Wings: To Live in Peace

I spent a summer in Egypt my senior year of college.  The things I learned have become key to my understanding of Egypt and the Middle East.

Egypt has a complicated Middle Eastern, Mediterranean, Egyptian identity and is filled with Jews, Muslims, and Christians.  They each take their religion very seriously, opening their doors to each other and to foreigners with the promise of friendship and understanding.  Their places of worship are landmarks – important, historical, and beautiful.

Similarly, Egypt is like an ancient mysterious land plucked from a novel.  All one has to do is turn around in Cairo or Giza or Memphis and see the very fabric of time.  The poorest people still live in the Ancient Roman ruins of Old Cairo, and the mosques still offer public water and school to local children in need.  One can walk the streets of Cairo at any point and get a clear view of life; whether it is early in the morning when the open air meat and fruit stands are full, or at night when the men are smoking hookah and discussing politics.

Unfortunately, most Egyptians are so poor they can barely, if at all, afford to feed their families.  The difference between the rich and poor classes in Egypt is staggering and a blow to the face when you first arrive.  Ironically, while Egypt has served in the past to deliver much needed grain and bread to surrounding countries, Egyptians often go without themselves.  And yet, the people I met and saw were always smiling, offering to help those around them.

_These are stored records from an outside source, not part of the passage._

Estimates from a network trained on simulations

crystal  symmetry  case  method  Γ_4ph as a percentage of Γ_total for heat-carrying phonons
Rb2SiAs2  Ibam, no. 72  T/K = 300  ML-r2SCAN+rVV10  11.1
Ti3SnO8  P-43m, no. 215  T/K = 300  ML-DFT-r2SCAN  13.4
NaNdMo2O8  P4/nnc, no. 126  T/K = 300  ML-DFT-r2SCAN  11.7
GeO  P3m1, no. 156  T/K = 300  ML-r2SCAN+rVV10  9.3
LaBiS3  P21/m, no. 11  T/K = 300  ML-r2SCAN+rVV10  7.0
KAsO3ClH3  Fmm2  at 300 K  ML-DFT-r2SCAN  22.9
Li2CaSiO4  I-42m, no. 121  T/K = 300  ML-DFT-r2SCAN  8.5
ZnAlAsS  R3m, no. 160  T/K = 300  ML-DFT-r2SCAN  11.4
Hg2TeS  P622, no. 177  T/K = 300  ML-r2SCAN+rVV10  34.1
SrS2O7  Pa-3, no. 205  T/K = 300  ML-DFT-r2SCAN  41.3
CaCuAs4O12  C2/c, no. 15  T/K = 300  ML-DFT-r2SCAN  18.8
Dy3Sc2Al2BO12  R-3, no. 148  T/K = 300  ML-DFT-r2SCAN  8.9
CrFeTeO6  P42nm  at 300 K  ML-r2SCAN+U  2.46
ZnMnN2  P63mc, no. 186  T/K = 300  ML-DFT-r2SCAN  8.3
K2SiP2  Ibam, no. 72  T/K = 300  ML-r2SCAN+rVV10  10.9
CdGa2I2Br2  C2/m, no. 12  T/K = 300  ML-r2SCAN+rVV10  19.4
Sr2YFeO5  Cmc21, no. 36  T/K = 300  ML-r2SCAN+U  7.7
CuVO4  Imma, no. 74  T/K = 300  ML-r2SCAN+rVV10  16.1
SrZnSbOSe2  P21/m  at 300 K  ML-DFT-r2SCAN  10.7
Ba3SrCa3Zn9O16  C2, no. 5  T/K = 300  ML-DFT-r2SCAN  11.2
La3CoO6  R-3, no. 148  T/K = 300  ML-r2SCAN+U  3.62
Mg2Be3ZnS6  P-1, no. 2  T/K = 300  ML-r2SCAN+rVV10  6.1
BaCaMg2F8  I-4, no. 82  T/K = 300  ML-DFT-r2SCAN  19.9
CrCu2MoO8  C2/m, no. 12  T/K = 300  ML-DFT-r2SCAN  19.2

A fitted model's guesses for known or invented materials (not calculations).

With ML-r2SCAN+U+rVV10, we obtain for nickel chromium oxide (NiCrO₂) (space group P2/c) (at 300 K) an isotopically pure lattice thermal conductivity of 36 W/(m K).
With ML-r2SCAN, we obtain for Ba3Ca3Sc2P8 (space group Pnma) (temperature: 300) a mean lattice thermal conductivity with one isotope of each element at 300 K by the Boltzmann equation in r2SCAN of 2.01 W/(m K).
Calculations on AlSiS₃ (space group R3̄) with ML-r2SCAN yield a mean lattice thermal conductivity with one isotope of each element at 300 K by the Boltzmann equation in r2SCAN of 12.9 W/(m K).
With ML-r2SCAN, we obtain for In₂Zr₃Sr₅Te₃O₂₃ (space group P2₁/c) a mean lattice thermal conductivity with one isotope of each element at 300 K by the Boltzmann equation in r2SCAN of 3.12 W/(m K).
With ML-r2SCAN, we obtain for ScAlGe3Te3S6 (space group P-1) a mean lattice thermal conductivity with one isotope of each element at 300 K by the Boltzmann equation in r2SCAN of 2.04 W/(m K).
Calculations on Bi₂NbPO₈ (space group P2/c) (at 300 K) with ML-r2SCAN yield an isotopically pure lattice thermal conductivity of 1.78 W/(m K).
With ML-r2SCAN+rVV10, we obtain for In₂AgSbTe₂ (space group I4̄m2) (at 300 K) an isotopically pure lattice thermal conductivity of 2.19 W/(m K).
With ML-r2SCAN, we obtain for copper scandium selenide (CuScSe₂) (space group P3m1) (temperature: 300) a mean lattice thermal conductivity with one isotope of each element at 300 K by the Boltzmann equation in r2SCAN of 3.5 W/(m K).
LaAgSn (P-6m2) was studied in ML-DFT (r2SCAN), where its 11 component of the elastic stiffness tensor in Voigt notation equals 133 GPa.
orthorhombic ordered Sr0.5Ca0.5Pt (Pmc2_1, orthorhombic) was studied in ML-DFT (r2SCAN), where its ρλ along the worst axis equals 129 ×10⁻¹⁶ Ω m².
Within ML-r²SCAN+U, tetragonal VCrMg6O8 (P4/mmm, tetragonal) is found to have an αs (opaque sample) of 81.6 %.
Within ML-DFT (r2SCAN), tetragonal AlGaRh (I4mm, tetragonal) is found to have a ratio of absorption cross-section to particle volume for a small sphere suspended in water at wavelengths of 400 to 700 nm of 8.71 μm²/μm³.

A fitted model's guesses for real and hypothetical materials

Q: What does ML-DFT (r2SCAN) give for CaRh7As2 (P4/mbm)?
A: The bulk over shear modulus is 2.57.

Q: What does ML-DFT (r2SCAN) give for Mg4Cr6In2Ge9 (Pnma)?
A: The bulk over shear modulus is 1.28.

Task: estimate the ML-DFT (r2SCAN) result for HfMg4ScAg2 (Cmcm).
Answer: resistivity times mean free path 17.2 ×10⁻¹⁶ Ω m²

Q: What does ML-r²SCAN+rVV10 give for CsHf3Te3 (P63/m)?
A: The formation energy with spin-orbit coupling is -0.84 eV/atom.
{"compound": "Sn5H2N2O6U", "space_group": "C2/c, no. 15", "method": "ML-HSE06", "estimated direct gap Eg,dir with spin-orbit coupling included [eV]": 2.4}
{"compound": "Mg10GaSi8Bi3", "space_group": "C2/m, no. 12", "method": "ML-r2SCAN", "vibrational Helmholtz free energy at 298 K [meV/atom]": -12}
{"compound": "Zn2GeS2", "space_group": "Cm, no. 8", "method": "ML-r2SCAN", "E_coh per atom [eV atom⁻¹]": 3.2}
{"compound": "Pd2PtCu4", "space_group": "C2/m, no. 12", "method": "ML-r2SCAN", "reflectance at 550 nm [%]": 62}
{"compound": "Sr3Ni4As4", "space_group": "Immm, no. 71", "method": "ML-r²SCAN+rVV10", "imaginary part of the relative permittivity at 633 nm": 11}
{"compound": "MnHC2O3", "space_group": "P21/c", "method": "ML-r2SCAN", "gap to the next-higher conduction band in the same spin channel [eV]": 0.0}
{"compound": "PbAs2Se2S2", "space_group": "Cccm, no. 66", "method": "ML-r²SCAN shifted to the HSE06 gap+SOC", "estimated absorption edge offset above Eg [eV]": 0.27}
{"compound": "LiTlNpCl6", "space_group": "P-31c, no. 163", "method": "ML-r²SCAN and r²SCAN+rVV10", "electronic part of the polarisability (αel) [Å³ per formula unit]": 26}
Formula & Symmetry & Case & Functional & Remark & Result \\
\hline
Ag4CrGe3Te8 & R-3m & (11-20) surface & ML-r²SCAN & - & workfunction 4.95 eV \\
AlGaN (81.25% Al)–indium nitride heterointerface (substrate: Al0.8125Ga0.1875N(0001)) & - & - & ML-HSE06+SOC & this method failed a lab check & conduction band offset ΔE_c (positive if lower in the first layer) -1.58 eV \\
Ru3Ge & Pm-3m, #221 & - & ML-PBEsol+SOC & - & bulk resistivity at room temperature 30.5 μΩ cm \\
V2InAsO6 & Cmc21, #36 & - & ML-HSE & - & high-frequency relative permittivity 4.67 \\
Ta3Mn9Nb4 & P3221, #154 & (10-12) face & ML-r²SCAN & - & surface energy 2.48 J/m² \\
InHf4N3 & P63/mmc & - & ML-GGA-PBEsol & - & compression modulus 204 GPa \\
Ba2SrSe2F2 & P-4m2, #115 & - & ML-r2SCAN+rVV10 & - & predicted bandgap energy 2.99 eV \\
InGaAs (87.5% In)–In0.625Al0.375As0.6875Sb0.3125 heterointerface (substrate: GaSb(110)) & - & - & ML-HSE06+SOC & this method failed a lab check & conduction band offset ΔE_c (positive if lower in the first layer) 0.60 eV \\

# Predictions of a model fitted to DFT (not first-principles results)

With ML-DFT-r2SCAN, we obtain for Cr2Pd9Sn (Pnma) a magnitude of the spin polarisation of the Fermi-level density of states of 0.5 %. Calculations on Cs₂KLi(CN)₆ (#14) with ML-DFT-r2SCAN yield a phonon free energy at 100 K of 85.3 meV/atom. With ML-DFT-r2SCAN, we obtain for La₂MnRh₃Ag₄ (#115) a maximum sphere-projected spin moment of 4.11 μB. Calculations on Y₃PtZn₃Si₂ (#189) with ML-DFT-r2SCAN yield an interband part of Im ε(ω) at a photon energy of 0.75 eV of 24.4.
{"formula": "Ni5SrSn4Sb3", "sg": "I4mm", "xc": "ML-r2SCAN", "bulk elastic modulus [GPa]": 88}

Properties predicted by machine learning for real and hypothetical materials

La2Sr3N4 (space group #15) / ML-HSE06 / predicted band gap: 1.43 eV
a-B0.83Na0.11P0.06O1.45 / ML-r²SCAN+rVV10 (remark: a learned potential made the glass) / Young modulus: 37.5 GPa
Zn3S2Cl2 (space group P-4m2) / an ML model of a calculation of effective masses (r²SCAN on HSE06's structure, without spin-orbit coupling) / direction-averaged hole mass: 1.15 m₀
Sn4Ga4Sr3 (space group #71) / ML-r2SCAN / shear modulus μ: 16.2 GPa
CaSrBa2Se4 (space group #10) / ML-r2SCAN / conduction-band effective mass: 0.43 m₀
MoW/Al2O3, with 7 O/nm² at the interface / ML-r2SCAN (remark: a learned potential made the glass; this method failed a lab check) / effective gate work function φ_m,eff: 4.84 eV
(010) NbBe3Si surface (space group #63) / ML-r²SCAN+rVV10 / electron work function: 4.71 eV
HgRb2Se2 (space group #71) / ML-r²SCAN+rVV10 / r2SCAN-BTE orientationally averaged lattice thermal conductivity at 300 K in the isotopically pure limit: 0.81 W m⁻¹ K⁻¹
LaCd (111)/GaF3 (0001) / ML-r²SCAN+rVV10 with HSE06 band edges (remark: this method failed a lab check) / Schottky barrier Φ_n: 0.52 eV
HfK2F6 (space group #4) / ML-r2SCAN / shear modulus μ: 13.9 GPa
C16H13N3O5 (space group P21), at 300 K / ML-r2SCAN / isotopically pure κ_ph: 1.33 W m⁻¹ K⁻¹
In2Al3N5 (space group P63/mmc), (10-10) surface / ML-r2SCAN / γ_surf: 1.53 J m-2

During the January 25 Revolution in Egypt in 2011, the people had taken to the streets to protest a corrupt government. During their protest, the Muslims needed to pray, but were fearful of government thugs, who had shown violence toward the people repeatedly. The Coptic Christians in the area formed a protective barrier, using their bodies, between the Muslims and the government.  Similarly, the army refused to use tanks against the crowds, despite orders from the regime.  Violent clashes did occur between some protesters and police, but, mostly, the Egyptian people stood together, for equality and as beacons of peace during tumultuous times.  Unfortunately extremists have created more violence and havoc, which has continued through an election and a coup.  But through all this, the people of Egypt have remained as I know them – kind, hard working, and examples of what it means to live in peace.